Today I shall discuss how to set up your workstation so virtualized computers running under QEMU-KVM may access your LAN just like the workstation can.
What's Virtualization?
First let's explain what QEMU-KVM is. QEMU-KVM is a way to simulate computer hardware so that you can run an operating system and all its applications in a container where it will not come to harm. So, for example, you can:
- Run Windows 7 on a virtual machine because your boss at work makes you run Outlook, or the boss at home makes you run Quicken.

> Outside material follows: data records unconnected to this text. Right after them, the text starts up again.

r2SCAN run on WIr8Pb (space group I4/mmm) finished: formation enthalpy = -0.11 eV atom⁻¹
r2SCAN run on monoclinic Ni4B3, (1 1 -1) surface plane, nonmagnetic calculation finished: work function = 4.80 eV
r2SCAN+U run on KAg23Ni7InF48 (space group P-1) finished: modulus of elasticity in tension = 42 GPa
r2SCAN run on Zn47Cr15Zr2N64 (space group Cm, #8) finished: mass per unit volume = 5.60 g/cm^3, energy relative to competing phases = 16 meV per atom
r2SCAN run on Bi2TiO5 (space group P2_1, #4) finished: formation enthalpy = -2.03 eV atom⁻¹
r2SCAN run on TaPd3Au4 (space group P4mm, #99) finished: average volume per atom = 16.4 A^3/atom
r2SCAN run on Ba6Mg20In3 (space group R-3m, #166) finished: mass per unit volume = 3.20 g/cm^3, energy relative to competing phases = 13 meV per atom, cohesion energy = 2.02 eV atom⁻¹, N(EF) = 0.50 per eV per atom
r2SCAN run on Cs2Sc6S9 (space group P-31m, #162), (0001) surface plane finished: work function = 1.32 eV
r2SCANh run on Li11ScZr4Nb4Te8O48 (space group P1, #1) finished: net magnetic moment μ = 0.00 μB per atom
HSE06 run on (NH4)6Rb3TlMg9RuF30 (space group P1, #1) finished: average volume per atom = 9.2 A^3/atom
r2SCAN run on magnesium dimolybdate (space group C2/c, #15) finished: formation enthalpy = -2.28 eV atom⁻¹
r2SCAN run on Ti3VO6 (space group Cc, #9), v(O) (q = 0), O-rich finished: E_f = 5.33 eV
r2SCAN+rVV10 run on Cs7Sr4Ta6O20 (space group I4/mmm, #139) finished: mass per unit volume = 4.47 g/cm^3, energy relative to competing phases = 1 meV per atom, cohesion energy = 6.09 eV atom⁻¹, N(EF) = 0.15 per eV per atom
r2SCAN run on InAl15C4O16 (space group Pm, #6) finished: average volume per atom = 12.8 A^3/atom
r2SCAN+U+rVV10 run on MnC2H3PO6·2H2O (space group P2_1/c, #14) finished: average volume per atom = 8.7 A^3/atom; vs lab value: volume = 8.90 Å³/atom (130 K, diffraction)
r2SCAN+rVV10 run on (CO2)(SO2F2) (space group Cmm2), (201) surface finished: surface energy σ = 0.13 J m⁻²
r2SCAN+rVV10 run on InTeI (space group Pmn2_1, #31) finished: average volume per atom = 39.1 A^3/atom; vs lab value: InTeI (P21/c): volume = 38.96 Å³/atom (diffraction)
HSE06 run on ZnAlAsS (space group R3m, #160) finished: calculated direct gap Eg^dir = 2.27 eV, calculated E_gap with SO coupling = 2.17 eV
r2SCAN run on Mg2ReN3 (space group P-1, #2), nonmagnetic calculation finished: average volume per atom = 9.8 A^3/atom
r2SCAN+rVV10 run on GaSCl (space group P3m1, #156) finished: net magnetic moment μ = 0.00 μB per atom
r2SCAN run on Ti8Al2Pb3N4 (space group Pm, #6) finished: net magnetic moment μ = 0.00 μB per atom
HSE06 run on Tl2CaCdF6 (space group Pmma) finished: calculated direct gap Eg^dir = 4.48 eV
r2SCAN run on Pd5Pt3As2Te14 (space group P-3m1, #164), (0001) surface plane, slab: large finished: E_ads(H) from r2SCAN = -0.32 eV, E_ads(S) from r2SCAN = 0.03 eV, r2SCAN-calculated ΔΔE_ads(H − S) = -0.35 eV
r2SCAN run on LiMg2Hf9N12 (space group P-3m1, #164) finished: shear modulus = 191 GPa, modulus of elasticity in tension = 460 GPa
r2SCAN run on Fe2Co4PdPt8Al (space group P4/mmm, #123), (1 1 2) surface plane finished: surface energy σ = 2.05 J m⁻²
G₀W₀@r2SCAN, with the vacuum from r2SCAN run on La2HfO5 (space group Pnma, #62), (2 1 0) surface plane finished: ionisation energy of the most stable surface (G₀W₀) = 7.25 eV, one-shot GW electron affinity at the most stable facet = 1.15 eV
r2SCAN run on Cu6PtO8 (space group Immm, #71), (1 0 0) surface plane finished: work function = 5.94 eV
r2SCAN+rVV10 run on GdIn13Se21 (space group R3, #146) finished: formation enthalpy = -0.77 eV atom⁻¹
r2SCAN+rVV10 run on MgSi4As18 (space group Pbam, #55) finished: formation enthalpy = -0.04 eV atom⁻¹
r2SCAN+rVV10 run on K3Sc4Te8 (space group P6_3/mmc, #194) finished: shear modulus = 16 GPa, modulus of elasticity in tension = 41 GPa
G₀W₀@r2SCAN run on Ga2ZrSe4 (space group P3m1, #156), start: r²SCAN finished: minimum direct G0W0 band gap (r2SCAN starting point) = 2.22 eV, offset of the smallest direct gap above the band gap in G0W0 starting from r2SCAN = 0.68 eV
r2SCAN run on Cu2ZnSnSe2S2 (space group Fmm2, #42) finished: bulk elastic modulus = 70 GPa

You are safely away from meddling with and damaging your hardware or setting up a whole separate computer for these purposes.
- Friends raving about the latest Ubuntu or Windows version? Take a test drive of the full installation of an operating system, without messing up currently working computer.
- Provide an online server/service. On its own virtual computer, it's easy to stop, start, examine, checkpoint, backup, and move to other hardware when your disk starts going bad. My virtual private server for my home domain runs this way.
- Run any standalone application or other Virtual Appliance like a LiveCD or USB thumb drive image on its own virtual computer.
It is often not as sluggish as you think. Thanks to a lot of work by clever people, QEMU-KVM runs most of the computer code that is able to run on the computer you have at nearly full speed and across multiple processor cores if you have them - we call this paravirtualization. It can also run code for completely different processors, although considerably slower - for example, take the Android mobile phone kernel and software, which is typically compiled for and runs on ARM processors).
Why is Full Networking Important?
Networking ends up being critical. These days, it's not enough to just run these nifty images in isolation from the rest of the world. Everything is connected these days to the Internet. Your mobile phone may have an app to order pizza from the closest Dominoes at the push of a button. Programs look for updates from the internet of themselves, the weather, sports scores, stock quotes, and something you might like to buy or vote for. Sneakier applications spam your your social media friends on the Internet (Facebook, Twitter), but well meaning ones may look for printers, routers, media devices or media services on your home or office, slag your game playing friend the next town over, and charge you for additional use of online features.
It's no different with applications running on virtualized hardware - they need networks too. These days, web-connected software usually needs to feel as if it is on a full, capable computer ready to make the network do their bidding -- or in the case of servers, to respond to requests of others to do their bidding. Half-baked, cheesy networking, implemented as 'usermode' networking or 'NAT' networking, aren't as valuable as you might think. Both tend to be the roach motels of the internet - packets come in but they can't get out. Our virtual machines demand better. In fact, they probably require it.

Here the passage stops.